◆ The problem
Only one stretch of the data is wanted: the line containing "Zn 0.718 3.8 2.696", the line containing "O -1.686 -9.238 10.252", and every line between them, copied exactly.

◆ Supplied information
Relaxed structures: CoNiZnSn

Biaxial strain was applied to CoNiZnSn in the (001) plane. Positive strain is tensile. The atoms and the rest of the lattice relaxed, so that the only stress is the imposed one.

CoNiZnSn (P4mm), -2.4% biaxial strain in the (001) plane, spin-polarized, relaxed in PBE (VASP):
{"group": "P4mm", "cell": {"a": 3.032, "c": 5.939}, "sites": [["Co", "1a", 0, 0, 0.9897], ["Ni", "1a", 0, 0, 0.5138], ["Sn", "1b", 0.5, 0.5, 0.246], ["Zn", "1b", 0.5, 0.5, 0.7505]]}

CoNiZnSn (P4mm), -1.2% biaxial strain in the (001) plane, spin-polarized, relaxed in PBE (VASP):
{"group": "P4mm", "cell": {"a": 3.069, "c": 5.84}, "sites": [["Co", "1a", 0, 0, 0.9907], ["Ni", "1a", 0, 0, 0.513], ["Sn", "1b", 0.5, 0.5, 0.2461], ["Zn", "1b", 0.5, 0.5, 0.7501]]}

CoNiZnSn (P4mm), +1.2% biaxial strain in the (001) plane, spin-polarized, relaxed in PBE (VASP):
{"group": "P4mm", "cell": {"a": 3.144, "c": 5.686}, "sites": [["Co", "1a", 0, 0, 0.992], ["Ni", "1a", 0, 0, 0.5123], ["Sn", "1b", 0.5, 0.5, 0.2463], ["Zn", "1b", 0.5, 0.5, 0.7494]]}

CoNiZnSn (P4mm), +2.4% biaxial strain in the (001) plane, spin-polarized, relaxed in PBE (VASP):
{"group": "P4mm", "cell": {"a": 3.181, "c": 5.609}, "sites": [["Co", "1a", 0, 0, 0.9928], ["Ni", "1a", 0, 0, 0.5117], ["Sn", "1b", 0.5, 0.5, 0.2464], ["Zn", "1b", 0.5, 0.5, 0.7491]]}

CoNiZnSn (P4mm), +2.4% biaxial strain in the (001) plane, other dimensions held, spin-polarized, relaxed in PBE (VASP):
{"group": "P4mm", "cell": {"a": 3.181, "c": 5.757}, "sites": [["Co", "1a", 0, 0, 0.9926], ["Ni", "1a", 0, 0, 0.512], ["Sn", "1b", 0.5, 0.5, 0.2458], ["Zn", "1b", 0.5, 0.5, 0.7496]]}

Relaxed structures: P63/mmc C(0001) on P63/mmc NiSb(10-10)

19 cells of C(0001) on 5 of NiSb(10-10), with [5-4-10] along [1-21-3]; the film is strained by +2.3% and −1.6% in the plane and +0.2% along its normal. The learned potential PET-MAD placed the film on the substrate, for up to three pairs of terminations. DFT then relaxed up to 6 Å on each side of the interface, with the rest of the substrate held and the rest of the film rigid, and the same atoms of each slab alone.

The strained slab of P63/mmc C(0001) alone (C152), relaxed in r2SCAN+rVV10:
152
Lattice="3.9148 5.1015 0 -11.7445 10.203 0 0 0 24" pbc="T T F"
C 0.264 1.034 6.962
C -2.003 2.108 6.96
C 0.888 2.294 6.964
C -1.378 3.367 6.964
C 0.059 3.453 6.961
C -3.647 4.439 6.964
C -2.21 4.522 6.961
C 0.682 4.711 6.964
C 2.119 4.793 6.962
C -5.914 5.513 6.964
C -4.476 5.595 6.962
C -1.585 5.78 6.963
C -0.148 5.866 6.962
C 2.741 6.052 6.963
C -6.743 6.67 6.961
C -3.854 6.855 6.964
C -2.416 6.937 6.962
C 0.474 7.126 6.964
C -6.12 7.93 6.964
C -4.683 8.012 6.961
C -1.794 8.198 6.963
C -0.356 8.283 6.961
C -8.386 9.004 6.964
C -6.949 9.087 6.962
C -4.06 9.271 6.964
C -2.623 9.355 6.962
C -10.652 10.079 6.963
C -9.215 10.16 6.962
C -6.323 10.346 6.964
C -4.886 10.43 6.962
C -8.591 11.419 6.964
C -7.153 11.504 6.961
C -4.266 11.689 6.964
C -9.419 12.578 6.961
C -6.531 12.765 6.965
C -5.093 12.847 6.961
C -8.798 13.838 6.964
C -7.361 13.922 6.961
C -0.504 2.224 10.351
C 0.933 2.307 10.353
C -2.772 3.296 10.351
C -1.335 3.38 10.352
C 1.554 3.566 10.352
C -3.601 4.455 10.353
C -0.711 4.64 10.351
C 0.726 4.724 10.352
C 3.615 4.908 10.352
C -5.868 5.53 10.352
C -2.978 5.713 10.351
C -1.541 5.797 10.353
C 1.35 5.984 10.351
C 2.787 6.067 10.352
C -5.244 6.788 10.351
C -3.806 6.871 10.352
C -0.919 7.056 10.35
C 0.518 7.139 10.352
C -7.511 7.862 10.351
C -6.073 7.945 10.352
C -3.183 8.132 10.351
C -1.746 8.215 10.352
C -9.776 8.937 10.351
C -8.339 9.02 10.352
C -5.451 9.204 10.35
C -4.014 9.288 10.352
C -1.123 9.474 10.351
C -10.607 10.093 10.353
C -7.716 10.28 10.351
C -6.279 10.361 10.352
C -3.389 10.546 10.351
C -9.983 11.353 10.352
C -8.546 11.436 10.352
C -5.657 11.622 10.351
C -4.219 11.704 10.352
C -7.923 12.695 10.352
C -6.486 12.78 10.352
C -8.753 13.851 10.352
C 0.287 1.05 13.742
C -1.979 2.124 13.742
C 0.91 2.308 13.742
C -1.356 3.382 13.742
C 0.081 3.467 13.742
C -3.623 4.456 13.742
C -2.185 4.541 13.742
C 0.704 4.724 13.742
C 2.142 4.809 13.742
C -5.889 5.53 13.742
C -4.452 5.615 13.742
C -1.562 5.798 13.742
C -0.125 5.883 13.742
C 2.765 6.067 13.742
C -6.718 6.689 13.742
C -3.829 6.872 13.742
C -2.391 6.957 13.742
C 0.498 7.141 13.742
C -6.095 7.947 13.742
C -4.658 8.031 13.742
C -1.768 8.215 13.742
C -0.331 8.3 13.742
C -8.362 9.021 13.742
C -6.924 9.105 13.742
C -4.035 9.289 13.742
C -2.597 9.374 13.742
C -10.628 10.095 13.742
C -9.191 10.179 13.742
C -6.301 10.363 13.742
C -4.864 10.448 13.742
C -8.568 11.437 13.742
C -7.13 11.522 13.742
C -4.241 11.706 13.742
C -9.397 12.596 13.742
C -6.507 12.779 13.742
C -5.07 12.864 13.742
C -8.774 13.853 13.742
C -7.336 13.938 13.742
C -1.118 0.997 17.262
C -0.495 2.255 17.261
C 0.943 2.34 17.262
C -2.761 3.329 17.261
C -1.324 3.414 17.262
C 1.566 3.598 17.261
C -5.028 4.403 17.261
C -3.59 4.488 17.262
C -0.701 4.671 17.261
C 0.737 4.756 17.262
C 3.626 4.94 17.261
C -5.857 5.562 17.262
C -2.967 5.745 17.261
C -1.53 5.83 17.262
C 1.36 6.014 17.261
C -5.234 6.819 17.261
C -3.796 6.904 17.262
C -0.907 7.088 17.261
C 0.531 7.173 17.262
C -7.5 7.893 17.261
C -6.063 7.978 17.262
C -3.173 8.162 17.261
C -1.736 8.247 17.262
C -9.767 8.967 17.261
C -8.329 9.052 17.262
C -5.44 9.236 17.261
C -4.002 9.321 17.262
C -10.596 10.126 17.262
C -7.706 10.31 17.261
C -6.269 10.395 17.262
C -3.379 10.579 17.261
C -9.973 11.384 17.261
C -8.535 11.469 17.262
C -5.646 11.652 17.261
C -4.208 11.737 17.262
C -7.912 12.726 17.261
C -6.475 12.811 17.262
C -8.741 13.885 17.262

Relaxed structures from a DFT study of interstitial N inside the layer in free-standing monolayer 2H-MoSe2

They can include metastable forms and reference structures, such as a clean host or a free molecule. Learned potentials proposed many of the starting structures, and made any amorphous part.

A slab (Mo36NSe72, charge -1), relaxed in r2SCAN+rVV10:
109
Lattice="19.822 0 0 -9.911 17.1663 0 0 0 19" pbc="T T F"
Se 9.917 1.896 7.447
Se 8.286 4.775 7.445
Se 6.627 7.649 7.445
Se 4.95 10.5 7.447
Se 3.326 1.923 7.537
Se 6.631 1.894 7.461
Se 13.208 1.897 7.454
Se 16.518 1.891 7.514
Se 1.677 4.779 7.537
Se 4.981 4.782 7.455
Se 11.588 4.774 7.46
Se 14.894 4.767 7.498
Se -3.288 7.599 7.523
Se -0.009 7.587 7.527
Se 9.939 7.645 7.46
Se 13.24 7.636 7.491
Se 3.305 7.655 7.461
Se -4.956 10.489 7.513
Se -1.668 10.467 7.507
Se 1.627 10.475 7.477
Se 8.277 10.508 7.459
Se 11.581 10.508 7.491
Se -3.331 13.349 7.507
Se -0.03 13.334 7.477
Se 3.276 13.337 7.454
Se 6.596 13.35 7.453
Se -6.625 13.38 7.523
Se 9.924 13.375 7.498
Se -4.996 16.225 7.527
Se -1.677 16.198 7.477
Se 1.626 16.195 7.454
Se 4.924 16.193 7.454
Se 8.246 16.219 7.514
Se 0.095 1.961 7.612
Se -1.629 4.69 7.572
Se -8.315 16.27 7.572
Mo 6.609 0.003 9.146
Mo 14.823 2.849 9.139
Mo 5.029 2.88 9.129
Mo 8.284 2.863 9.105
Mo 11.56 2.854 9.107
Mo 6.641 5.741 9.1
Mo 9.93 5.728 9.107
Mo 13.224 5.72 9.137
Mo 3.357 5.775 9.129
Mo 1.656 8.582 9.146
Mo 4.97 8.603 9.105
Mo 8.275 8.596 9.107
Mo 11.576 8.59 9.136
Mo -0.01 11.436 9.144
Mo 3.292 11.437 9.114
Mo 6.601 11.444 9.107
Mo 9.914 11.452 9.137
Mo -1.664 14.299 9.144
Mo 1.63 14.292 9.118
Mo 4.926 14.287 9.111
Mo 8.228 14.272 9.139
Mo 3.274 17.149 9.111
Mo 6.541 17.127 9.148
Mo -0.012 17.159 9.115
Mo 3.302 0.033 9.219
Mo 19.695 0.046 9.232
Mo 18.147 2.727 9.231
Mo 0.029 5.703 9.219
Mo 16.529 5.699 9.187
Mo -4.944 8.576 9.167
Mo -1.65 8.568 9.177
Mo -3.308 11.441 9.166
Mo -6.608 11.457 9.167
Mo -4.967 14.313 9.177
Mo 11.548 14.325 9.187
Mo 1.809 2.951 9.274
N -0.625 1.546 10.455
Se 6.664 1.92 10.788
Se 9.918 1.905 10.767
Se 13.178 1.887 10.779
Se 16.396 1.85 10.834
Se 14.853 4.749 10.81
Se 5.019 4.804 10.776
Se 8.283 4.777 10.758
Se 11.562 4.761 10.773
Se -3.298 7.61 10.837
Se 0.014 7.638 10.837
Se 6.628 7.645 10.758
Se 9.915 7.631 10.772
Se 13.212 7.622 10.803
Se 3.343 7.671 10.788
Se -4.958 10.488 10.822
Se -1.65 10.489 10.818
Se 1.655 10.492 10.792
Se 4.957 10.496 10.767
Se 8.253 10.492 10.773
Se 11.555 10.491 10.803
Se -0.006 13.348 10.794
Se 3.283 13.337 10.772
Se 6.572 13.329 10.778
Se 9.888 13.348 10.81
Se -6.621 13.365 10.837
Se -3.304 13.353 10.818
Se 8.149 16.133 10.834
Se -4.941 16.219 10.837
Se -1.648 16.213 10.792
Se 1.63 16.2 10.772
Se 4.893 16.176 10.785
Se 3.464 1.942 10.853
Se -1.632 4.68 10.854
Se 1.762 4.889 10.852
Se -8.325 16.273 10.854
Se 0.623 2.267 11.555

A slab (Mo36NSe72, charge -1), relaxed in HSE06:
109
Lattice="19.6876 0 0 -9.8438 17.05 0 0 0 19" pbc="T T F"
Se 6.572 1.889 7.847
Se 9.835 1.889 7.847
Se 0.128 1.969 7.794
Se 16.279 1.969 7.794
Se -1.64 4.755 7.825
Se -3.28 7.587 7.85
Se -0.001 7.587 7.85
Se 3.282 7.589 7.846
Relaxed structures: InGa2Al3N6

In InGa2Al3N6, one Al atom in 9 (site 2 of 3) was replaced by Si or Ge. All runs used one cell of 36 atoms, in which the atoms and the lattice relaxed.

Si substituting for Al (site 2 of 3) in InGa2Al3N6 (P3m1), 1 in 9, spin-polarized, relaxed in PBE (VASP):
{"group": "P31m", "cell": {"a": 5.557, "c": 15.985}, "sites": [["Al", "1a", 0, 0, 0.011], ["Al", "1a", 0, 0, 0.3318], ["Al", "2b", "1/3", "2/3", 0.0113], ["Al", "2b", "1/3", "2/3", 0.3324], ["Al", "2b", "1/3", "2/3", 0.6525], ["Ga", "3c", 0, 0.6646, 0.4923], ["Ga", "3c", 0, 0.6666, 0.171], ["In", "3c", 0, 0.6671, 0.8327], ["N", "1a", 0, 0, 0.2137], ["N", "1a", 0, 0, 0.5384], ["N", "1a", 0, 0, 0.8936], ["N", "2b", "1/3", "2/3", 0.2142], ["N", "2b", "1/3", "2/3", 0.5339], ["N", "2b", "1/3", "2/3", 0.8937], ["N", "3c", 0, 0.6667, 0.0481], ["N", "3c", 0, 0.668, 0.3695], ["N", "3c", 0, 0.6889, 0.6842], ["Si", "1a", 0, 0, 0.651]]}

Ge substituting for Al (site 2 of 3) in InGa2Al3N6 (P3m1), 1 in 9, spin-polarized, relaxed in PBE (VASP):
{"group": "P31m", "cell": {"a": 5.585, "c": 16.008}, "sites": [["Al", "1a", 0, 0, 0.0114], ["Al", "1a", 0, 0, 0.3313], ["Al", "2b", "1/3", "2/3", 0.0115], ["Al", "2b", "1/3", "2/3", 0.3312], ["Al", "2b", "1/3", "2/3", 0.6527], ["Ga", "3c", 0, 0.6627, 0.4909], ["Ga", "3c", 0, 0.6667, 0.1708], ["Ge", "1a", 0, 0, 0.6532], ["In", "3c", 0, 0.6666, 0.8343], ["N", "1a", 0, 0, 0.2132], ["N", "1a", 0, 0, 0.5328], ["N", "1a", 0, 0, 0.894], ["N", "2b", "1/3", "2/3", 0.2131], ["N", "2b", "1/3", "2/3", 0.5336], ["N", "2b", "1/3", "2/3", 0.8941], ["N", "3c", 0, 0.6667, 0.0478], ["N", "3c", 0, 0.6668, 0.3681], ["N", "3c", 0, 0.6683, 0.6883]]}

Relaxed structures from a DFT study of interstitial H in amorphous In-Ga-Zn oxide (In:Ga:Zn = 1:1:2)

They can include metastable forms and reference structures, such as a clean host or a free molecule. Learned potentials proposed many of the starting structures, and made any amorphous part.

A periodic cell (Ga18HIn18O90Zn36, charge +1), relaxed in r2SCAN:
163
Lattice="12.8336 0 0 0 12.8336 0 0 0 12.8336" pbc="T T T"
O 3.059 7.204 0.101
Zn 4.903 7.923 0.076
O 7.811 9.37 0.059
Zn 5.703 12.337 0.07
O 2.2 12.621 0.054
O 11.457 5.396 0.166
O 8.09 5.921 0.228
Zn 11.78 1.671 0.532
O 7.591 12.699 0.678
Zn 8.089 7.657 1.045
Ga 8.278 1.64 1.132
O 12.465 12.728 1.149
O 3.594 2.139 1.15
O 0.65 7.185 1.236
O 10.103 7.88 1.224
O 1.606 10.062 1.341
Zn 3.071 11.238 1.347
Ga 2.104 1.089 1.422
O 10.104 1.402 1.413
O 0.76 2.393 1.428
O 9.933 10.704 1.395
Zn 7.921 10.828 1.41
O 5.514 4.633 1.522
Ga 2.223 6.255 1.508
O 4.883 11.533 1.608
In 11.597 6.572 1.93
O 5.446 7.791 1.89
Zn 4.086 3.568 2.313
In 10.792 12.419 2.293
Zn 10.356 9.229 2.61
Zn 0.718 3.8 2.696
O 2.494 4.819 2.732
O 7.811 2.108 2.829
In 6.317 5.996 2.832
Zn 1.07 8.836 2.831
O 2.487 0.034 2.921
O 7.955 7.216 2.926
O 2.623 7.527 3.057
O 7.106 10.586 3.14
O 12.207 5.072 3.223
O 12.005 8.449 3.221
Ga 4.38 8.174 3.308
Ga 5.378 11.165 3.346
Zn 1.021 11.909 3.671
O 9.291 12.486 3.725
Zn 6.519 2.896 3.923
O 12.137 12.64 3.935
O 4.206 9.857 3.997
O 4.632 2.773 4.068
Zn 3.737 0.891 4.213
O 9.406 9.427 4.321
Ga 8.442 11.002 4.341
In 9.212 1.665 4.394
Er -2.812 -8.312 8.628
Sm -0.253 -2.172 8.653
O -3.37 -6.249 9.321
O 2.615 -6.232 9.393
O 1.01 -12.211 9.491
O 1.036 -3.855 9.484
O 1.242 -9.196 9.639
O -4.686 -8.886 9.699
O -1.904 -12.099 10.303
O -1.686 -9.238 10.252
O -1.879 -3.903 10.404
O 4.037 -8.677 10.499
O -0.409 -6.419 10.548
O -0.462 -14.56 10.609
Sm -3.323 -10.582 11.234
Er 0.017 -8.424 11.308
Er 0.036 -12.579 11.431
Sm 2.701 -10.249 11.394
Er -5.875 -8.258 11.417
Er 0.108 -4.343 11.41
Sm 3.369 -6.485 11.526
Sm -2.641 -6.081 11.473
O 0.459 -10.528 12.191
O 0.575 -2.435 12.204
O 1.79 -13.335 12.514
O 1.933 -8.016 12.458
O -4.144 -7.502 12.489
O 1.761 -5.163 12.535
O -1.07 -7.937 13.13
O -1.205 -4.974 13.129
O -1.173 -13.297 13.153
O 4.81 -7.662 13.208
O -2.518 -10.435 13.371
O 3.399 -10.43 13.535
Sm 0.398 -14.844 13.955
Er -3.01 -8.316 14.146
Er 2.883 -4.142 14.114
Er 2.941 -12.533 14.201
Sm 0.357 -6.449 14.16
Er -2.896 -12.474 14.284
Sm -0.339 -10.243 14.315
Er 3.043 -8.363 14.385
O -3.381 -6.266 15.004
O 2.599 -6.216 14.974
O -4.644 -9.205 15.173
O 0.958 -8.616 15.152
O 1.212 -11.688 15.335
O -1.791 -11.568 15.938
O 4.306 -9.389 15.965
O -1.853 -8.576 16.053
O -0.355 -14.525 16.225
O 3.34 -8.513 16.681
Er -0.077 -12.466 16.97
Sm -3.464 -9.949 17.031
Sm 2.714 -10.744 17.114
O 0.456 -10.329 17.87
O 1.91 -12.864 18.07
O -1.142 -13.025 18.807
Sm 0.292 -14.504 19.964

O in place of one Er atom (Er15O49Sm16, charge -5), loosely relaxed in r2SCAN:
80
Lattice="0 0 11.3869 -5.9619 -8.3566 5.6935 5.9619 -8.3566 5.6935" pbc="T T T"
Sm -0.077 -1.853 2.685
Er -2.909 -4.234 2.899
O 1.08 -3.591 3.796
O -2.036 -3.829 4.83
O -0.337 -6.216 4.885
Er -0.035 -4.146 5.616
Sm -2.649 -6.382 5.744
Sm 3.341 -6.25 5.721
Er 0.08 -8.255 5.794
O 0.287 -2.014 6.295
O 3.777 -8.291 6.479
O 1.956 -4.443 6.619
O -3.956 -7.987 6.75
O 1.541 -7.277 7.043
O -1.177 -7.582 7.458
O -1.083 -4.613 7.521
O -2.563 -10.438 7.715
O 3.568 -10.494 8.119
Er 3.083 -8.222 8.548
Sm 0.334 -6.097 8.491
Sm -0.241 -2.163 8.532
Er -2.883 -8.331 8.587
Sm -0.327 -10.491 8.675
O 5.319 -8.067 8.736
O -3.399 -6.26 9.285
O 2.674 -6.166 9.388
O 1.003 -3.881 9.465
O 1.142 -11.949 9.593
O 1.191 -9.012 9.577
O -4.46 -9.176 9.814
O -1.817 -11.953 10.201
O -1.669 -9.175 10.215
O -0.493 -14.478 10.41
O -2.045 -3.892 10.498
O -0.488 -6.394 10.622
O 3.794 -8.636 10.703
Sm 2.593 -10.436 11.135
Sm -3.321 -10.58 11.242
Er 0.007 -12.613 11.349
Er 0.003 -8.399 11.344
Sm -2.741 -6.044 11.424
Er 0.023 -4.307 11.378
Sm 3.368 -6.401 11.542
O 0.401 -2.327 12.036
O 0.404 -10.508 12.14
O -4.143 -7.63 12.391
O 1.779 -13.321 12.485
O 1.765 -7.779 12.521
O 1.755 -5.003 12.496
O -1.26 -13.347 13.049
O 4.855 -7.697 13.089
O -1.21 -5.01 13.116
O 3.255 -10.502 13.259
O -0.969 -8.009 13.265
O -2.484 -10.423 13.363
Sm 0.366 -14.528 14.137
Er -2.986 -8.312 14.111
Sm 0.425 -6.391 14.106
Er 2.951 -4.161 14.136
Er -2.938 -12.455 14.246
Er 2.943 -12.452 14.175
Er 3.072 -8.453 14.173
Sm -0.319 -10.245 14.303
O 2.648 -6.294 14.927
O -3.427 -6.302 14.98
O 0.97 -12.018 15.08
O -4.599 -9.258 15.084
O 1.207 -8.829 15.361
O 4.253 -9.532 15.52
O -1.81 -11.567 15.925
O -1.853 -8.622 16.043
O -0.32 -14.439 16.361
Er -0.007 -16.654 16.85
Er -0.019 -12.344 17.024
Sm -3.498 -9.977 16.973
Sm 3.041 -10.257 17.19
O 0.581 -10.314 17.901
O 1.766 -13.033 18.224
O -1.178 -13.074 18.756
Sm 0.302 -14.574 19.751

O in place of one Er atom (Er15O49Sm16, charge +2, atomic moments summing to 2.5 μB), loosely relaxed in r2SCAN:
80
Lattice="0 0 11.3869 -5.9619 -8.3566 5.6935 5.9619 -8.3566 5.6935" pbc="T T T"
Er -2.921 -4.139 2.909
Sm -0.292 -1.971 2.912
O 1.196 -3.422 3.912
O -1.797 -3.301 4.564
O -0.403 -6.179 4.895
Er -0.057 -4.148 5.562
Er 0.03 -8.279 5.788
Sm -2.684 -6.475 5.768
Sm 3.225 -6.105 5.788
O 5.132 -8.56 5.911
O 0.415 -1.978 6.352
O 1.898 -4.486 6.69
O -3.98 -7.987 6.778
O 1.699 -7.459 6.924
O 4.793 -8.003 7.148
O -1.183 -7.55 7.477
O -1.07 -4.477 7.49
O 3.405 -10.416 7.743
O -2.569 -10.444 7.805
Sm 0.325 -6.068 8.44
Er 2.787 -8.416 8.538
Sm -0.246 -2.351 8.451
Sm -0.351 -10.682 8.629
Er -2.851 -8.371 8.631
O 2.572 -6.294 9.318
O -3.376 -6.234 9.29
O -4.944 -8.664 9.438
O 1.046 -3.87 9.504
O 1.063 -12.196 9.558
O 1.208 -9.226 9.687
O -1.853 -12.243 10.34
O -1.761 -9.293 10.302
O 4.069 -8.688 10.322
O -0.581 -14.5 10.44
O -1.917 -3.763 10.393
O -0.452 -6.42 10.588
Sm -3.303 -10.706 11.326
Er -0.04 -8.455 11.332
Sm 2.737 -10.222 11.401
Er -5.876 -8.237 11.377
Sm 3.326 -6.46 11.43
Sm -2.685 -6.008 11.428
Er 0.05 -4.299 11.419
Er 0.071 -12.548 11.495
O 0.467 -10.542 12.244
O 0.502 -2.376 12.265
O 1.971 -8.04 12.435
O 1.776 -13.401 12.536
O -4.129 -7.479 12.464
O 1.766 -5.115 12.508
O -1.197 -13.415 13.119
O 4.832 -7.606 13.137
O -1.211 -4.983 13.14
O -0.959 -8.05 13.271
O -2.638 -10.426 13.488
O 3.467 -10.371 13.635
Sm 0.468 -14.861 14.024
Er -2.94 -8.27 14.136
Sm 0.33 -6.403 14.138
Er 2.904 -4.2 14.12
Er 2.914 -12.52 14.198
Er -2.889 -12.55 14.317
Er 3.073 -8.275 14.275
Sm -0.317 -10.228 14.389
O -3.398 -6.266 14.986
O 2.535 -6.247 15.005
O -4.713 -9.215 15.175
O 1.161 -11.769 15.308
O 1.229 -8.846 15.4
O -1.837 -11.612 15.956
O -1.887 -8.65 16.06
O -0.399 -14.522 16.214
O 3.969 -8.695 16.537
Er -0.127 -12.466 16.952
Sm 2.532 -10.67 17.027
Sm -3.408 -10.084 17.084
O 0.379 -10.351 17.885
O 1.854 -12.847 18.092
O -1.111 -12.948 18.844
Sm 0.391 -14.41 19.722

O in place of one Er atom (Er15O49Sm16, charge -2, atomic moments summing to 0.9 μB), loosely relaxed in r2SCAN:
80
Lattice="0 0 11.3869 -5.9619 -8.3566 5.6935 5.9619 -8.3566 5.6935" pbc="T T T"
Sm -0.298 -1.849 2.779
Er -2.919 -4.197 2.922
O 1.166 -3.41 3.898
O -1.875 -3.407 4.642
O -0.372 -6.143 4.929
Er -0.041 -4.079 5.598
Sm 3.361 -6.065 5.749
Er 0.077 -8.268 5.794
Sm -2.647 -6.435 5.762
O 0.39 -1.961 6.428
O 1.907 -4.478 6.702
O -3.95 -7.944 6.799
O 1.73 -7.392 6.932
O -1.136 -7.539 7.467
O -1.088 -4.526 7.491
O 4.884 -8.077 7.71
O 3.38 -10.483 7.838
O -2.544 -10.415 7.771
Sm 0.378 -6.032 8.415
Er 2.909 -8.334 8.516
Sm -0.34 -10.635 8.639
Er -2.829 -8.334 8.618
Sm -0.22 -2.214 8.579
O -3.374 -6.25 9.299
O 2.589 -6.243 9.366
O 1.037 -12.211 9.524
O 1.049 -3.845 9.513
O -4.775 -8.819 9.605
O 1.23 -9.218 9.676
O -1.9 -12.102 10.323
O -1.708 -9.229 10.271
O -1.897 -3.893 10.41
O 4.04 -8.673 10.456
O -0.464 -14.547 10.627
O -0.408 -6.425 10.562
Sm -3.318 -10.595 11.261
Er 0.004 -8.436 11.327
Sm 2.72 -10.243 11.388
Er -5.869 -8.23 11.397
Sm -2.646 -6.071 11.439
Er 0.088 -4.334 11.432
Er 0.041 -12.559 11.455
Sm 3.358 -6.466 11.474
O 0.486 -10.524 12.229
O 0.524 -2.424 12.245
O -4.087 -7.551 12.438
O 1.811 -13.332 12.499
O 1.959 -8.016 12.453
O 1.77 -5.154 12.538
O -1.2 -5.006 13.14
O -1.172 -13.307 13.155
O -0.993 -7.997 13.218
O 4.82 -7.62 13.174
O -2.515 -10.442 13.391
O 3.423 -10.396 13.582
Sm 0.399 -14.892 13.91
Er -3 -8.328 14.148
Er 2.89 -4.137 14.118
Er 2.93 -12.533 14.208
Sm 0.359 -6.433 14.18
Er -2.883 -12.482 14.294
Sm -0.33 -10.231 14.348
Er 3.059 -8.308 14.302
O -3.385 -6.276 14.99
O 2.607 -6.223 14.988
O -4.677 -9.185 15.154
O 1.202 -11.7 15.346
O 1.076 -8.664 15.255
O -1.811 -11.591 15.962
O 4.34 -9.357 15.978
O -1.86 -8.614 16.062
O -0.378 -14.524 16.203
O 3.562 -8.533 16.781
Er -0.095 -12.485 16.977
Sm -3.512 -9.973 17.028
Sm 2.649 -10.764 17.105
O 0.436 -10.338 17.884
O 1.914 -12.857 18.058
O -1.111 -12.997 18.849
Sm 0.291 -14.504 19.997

◆ Task solution
Zn 0.718 3.8 2.696
O 2.494 4.819 2.732
O 7.811 2.108 2.829
In 6.317 5.996 2.832
Zn 1.07 8.836 2.831
O 2.487 0.034 2.921
O 7.955 7.216 2.926
O 2.623 7.527 3.057
O 7.106 10.586 3.14
O 12.207 5.072 3.223
O 12.005 8.449 3.221
Ga 4.38 8.174 3.308
Ga 5.378 11.165 3.346
Zn 1.021 11.909 3.671
O 9.291 12.486 3.725
Zn 6.519 2.896 3.923
O 12.137 12.64 3.935
O 4.206 9.857 3.997
O 4.632 2.773 4.068
Zn 3.737 0.891 4.213
O 9.406 9.427 4.321
Ga 8.442 11.002 4.341
In 9.212 1.665 4.394
Er -2.812 -8.312 8.628
Sm -0.253 -2.172 8.653
O -3.37 -6.249 9.321
O 2.615 -6.232 9.393
O 1.01 -12.211 9.491
O 1.036 -3.855 9.484
O 1.242 -9.196 9.639
O -4.686 -8.886 9.699
O -1.904 -12.099 10.303
O -1.686 -9.238 10.252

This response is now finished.